§ Exercise details: Scan the material below for lines with the word "ESPRESSO" and reply with how many there are, nothing else.

======== Records for processing

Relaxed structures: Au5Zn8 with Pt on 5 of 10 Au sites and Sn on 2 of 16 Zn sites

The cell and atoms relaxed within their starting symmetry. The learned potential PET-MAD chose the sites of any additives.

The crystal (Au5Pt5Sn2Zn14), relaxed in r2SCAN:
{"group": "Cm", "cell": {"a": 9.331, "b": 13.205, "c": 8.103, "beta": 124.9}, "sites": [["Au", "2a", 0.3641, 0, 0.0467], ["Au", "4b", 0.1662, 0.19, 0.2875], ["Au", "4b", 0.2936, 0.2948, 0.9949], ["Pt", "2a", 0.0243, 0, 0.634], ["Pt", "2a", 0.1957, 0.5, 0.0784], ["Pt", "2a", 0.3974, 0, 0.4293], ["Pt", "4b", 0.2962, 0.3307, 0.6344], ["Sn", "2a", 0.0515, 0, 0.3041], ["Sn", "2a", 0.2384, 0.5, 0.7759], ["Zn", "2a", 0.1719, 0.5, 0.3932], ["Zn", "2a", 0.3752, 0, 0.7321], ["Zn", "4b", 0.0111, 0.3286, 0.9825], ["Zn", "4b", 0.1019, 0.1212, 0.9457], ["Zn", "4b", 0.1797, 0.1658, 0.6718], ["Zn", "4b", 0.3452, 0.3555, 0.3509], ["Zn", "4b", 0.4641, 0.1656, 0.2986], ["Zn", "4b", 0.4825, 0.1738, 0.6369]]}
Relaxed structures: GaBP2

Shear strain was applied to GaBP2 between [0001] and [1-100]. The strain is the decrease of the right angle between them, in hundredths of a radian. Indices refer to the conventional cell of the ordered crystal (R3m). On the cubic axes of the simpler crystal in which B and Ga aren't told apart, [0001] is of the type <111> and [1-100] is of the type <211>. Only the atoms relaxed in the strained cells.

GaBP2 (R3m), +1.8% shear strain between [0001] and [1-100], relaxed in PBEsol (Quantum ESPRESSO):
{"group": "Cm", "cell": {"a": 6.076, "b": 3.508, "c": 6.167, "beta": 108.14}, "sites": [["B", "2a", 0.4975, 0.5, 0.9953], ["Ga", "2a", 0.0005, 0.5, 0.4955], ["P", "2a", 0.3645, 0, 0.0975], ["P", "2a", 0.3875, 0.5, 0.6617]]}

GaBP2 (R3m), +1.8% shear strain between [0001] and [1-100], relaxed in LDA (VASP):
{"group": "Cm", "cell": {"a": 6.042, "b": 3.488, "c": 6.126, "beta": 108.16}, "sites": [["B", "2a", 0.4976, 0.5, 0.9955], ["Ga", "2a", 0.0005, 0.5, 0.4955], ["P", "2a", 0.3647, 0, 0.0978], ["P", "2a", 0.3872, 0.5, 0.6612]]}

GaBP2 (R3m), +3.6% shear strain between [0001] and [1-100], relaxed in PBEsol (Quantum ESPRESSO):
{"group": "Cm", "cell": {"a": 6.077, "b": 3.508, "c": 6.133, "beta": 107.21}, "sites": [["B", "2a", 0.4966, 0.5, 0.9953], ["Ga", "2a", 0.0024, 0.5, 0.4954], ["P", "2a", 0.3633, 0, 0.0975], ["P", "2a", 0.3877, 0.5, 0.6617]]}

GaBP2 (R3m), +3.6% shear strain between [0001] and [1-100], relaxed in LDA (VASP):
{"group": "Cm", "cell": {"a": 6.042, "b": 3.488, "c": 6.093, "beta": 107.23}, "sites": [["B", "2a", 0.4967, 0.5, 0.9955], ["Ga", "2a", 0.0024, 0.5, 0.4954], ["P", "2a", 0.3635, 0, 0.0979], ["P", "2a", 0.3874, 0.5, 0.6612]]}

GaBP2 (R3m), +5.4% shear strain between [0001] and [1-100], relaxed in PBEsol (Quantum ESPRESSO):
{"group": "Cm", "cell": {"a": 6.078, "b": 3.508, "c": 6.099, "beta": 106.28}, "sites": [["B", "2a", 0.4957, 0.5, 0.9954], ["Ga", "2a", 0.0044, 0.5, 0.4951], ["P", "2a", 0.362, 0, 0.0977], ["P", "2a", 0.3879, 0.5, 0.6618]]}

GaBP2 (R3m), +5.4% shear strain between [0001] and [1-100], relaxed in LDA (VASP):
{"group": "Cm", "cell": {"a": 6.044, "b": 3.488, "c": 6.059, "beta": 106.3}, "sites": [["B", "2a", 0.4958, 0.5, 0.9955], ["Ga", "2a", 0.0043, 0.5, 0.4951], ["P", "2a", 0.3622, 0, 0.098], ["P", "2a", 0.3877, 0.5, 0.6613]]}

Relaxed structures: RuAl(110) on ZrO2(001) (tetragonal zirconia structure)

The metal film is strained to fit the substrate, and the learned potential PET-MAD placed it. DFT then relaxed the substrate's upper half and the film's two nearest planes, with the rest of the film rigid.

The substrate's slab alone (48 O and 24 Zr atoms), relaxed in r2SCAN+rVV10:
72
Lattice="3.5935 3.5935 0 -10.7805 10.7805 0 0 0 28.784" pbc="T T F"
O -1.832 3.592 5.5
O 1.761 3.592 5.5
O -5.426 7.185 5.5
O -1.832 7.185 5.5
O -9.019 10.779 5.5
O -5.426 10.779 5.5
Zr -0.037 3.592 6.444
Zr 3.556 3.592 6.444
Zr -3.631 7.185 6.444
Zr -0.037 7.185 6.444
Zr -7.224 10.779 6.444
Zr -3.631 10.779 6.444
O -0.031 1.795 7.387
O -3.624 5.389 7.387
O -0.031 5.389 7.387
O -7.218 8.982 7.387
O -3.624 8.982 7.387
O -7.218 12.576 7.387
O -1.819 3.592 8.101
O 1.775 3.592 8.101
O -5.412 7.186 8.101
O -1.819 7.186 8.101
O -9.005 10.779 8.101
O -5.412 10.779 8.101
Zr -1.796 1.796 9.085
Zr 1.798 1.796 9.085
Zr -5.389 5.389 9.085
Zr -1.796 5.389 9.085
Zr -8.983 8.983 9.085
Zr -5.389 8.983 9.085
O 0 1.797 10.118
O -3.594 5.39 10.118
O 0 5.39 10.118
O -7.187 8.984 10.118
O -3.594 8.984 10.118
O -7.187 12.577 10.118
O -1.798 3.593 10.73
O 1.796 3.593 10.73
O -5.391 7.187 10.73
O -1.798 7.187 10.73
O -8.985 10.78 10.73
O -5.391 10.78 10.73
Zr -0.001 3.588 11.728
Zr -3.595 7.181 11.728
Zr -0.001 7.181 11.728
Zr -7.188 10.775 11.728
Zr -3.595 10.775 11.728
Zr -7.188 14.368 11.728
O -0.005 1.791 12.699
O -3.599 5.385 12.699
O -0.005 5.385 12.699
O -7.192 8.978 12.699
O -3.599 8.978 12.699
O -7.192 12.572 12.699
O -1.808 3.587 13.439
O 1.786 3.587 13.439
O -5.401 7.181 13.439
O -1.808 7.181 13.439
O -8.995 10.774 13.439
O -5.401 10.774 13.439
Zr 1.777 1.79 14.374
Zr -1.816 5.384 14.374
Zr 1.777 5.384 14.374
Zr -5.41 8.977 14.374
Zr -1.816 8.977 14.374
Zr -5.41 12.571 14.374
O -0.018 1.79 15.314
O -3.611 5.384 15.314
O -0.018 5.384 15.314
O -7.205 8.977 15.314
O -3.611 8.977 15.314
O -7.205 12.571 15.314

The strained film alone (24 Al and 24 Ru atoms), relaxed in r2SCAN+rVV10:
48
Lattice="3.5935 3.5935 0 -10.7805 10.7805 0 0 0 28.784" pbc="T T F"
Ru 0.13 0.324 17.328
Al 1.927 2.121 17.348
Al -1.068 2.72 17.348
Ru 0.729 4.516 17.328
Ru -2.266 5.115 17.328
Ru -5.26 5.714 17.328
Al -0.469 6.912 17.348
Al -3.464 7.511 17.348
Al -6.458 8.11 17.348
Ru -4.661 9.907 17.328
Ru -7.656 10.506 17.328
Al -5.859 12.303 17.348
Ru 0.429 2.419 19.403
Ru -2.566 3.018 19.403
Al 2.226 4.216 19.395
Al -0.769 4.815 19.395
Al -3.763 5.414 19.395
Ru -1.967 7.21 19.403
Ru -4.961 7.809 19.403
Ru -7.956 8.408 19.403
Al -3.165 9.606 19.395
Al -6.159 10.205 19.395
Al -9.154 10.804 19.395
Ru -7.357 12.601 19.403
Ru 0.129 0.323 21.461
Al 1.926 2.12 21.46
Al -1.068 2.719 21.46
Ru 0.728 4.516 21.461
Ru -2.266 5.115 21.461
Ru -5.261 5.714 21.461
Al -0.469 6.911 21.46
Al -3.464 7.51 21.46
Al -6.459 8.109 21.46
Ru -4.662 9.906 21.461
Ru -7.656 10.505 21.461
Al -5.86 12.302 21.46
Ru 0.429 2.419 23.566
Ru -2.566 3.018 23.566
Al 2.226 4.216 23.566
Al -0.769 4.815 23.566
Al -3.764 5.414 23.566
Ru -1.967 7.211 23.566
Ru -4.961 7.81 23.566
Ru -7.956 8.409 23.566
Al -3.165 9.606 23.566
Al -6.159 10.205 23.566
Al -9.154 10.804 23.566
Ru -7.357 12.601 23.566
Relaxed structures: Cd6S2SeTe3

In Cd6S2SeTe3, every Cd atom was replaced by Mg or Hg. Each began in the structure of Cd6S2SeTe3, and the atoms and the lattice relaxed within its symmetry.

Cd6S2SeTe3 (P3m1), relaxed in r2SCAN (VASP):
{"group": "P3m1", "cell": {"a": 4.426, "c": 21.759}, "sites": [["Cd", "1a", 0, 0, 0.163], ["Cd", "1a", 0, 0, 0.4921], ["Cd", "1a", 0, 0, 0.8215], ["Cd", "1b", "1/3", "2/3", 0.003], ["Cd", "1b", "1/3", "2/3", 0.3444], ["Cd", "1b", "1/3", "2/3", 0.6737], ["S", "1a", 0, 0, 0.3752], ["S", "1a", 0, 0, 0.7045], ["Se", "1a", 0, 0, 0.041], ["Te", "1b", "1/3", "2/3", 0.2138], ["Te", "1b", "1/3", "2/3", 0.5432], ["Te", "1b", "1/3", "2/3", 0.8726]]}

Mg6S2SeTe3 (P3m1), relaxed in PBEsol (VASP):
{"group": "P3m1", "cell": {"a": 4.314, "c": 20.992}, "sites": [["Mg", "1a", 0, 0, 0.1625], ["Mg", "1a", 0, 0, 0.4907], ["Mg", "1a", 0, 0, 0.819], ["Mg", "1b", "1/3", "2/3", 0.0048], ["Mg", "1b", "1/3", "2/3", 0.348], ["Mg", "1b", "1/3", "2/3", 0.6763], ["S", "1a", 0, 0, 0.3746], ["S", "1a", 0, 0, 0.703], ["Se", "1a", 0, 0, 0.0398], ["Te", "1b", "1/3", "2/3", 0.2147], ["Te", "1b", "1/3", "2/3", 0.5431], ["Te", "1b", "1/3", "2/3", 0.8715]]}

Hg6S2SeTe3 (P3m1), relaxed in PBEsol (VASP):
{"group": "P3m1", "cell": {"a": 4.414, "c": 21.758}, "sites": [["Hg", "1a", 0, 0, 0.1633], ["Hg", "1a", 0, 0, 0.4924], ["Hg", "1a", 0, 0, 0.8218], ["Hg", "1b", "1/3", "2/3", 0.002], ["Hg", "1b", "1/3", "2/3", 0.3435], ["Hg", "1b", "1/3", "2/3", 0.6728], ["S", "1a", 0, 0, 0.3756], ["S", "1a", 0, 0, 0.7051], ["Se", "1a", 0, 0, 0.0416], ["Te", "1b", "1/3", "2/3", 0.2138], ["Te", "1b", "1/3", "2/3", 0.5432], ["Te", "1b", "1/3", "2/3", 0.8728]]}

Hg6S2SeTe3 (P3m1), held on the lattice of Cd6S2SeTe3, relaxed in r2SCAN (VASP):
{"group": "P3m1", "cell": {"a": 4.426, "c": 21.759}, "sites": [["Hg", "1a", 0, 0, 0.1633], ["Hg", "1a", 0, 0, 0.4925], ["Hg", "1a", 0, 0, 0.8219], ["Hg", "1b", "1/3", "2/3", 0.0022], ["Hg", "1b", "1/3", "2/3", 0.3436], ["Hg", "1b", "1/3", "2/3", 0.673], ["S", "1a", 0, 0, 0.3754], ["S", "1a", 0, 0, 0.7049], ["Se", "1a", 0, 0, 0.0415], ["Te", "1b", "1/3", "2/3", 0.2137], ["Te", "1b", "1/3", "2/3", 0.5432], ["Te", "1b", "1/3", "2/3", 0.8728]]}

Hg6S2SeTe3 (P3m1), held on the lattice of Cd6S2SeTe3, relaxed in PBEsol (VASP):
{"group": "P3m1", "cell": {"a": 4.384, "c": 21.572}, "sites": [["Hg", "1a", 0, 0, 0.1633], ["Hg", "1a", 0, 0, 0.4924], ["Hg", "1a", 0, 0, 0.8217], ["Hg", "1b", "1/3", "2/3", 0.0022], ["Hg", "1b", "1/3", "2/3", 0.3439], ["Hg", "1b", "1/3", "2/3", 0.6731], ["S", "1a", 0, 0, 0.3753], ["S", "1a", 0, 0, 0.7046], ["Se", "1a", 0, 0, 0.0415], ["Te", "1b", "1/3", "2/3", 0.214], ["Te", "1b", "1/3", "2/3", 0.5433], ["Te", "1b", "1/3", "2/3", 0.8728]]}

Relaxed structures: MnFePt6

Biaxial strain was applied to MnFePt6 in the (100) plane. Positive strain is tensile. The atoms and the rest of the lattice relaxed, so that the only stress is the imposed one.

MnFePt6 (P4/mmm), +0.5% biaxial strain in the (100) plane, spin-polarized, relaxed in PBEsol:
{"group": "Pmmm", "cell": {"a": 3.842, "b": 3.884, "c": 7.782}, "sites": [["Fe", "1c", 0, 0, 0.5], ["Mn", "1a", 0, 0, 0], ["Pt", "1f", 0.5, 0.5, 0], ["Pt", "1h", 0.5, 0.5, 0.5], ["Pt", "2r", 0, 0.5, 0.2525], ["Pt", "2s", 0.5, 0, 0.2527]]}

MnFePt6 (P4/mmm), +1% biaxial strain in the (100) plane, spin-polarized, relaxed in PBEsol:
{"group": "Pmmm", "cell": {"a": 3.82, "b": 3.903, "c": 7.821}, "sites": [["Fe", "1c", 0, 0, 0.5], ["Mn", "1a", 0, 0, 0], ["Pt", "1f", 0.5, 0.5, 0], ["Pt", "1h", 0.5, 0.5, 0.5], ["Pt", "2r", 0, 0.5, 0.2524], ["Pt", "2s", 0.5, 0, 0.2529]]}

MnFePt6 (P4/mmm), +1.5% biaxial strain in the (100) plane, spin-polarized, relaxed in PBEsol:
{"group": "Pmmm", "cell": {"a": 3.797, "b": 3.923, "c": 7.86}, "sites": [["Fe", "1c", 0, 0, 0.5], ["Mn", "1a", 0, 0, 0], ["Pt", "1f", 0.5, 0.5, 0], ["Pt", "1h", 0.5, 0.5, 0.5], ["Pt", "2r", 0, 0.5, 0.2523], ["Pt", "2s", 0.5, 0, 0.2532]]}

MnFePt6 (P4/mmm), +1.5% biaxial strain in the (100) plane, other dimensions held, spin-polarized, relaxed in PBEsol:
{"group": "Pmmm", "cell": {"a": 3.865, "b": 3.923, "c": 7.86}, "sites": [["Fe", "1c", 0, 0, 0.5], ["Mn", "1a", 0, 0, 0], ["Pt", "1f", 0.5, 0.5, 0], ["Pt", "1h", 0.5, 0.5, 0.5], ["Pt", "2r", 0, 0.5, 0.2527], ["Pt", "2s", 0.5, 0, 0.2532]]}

================

§ Answer to this task: 3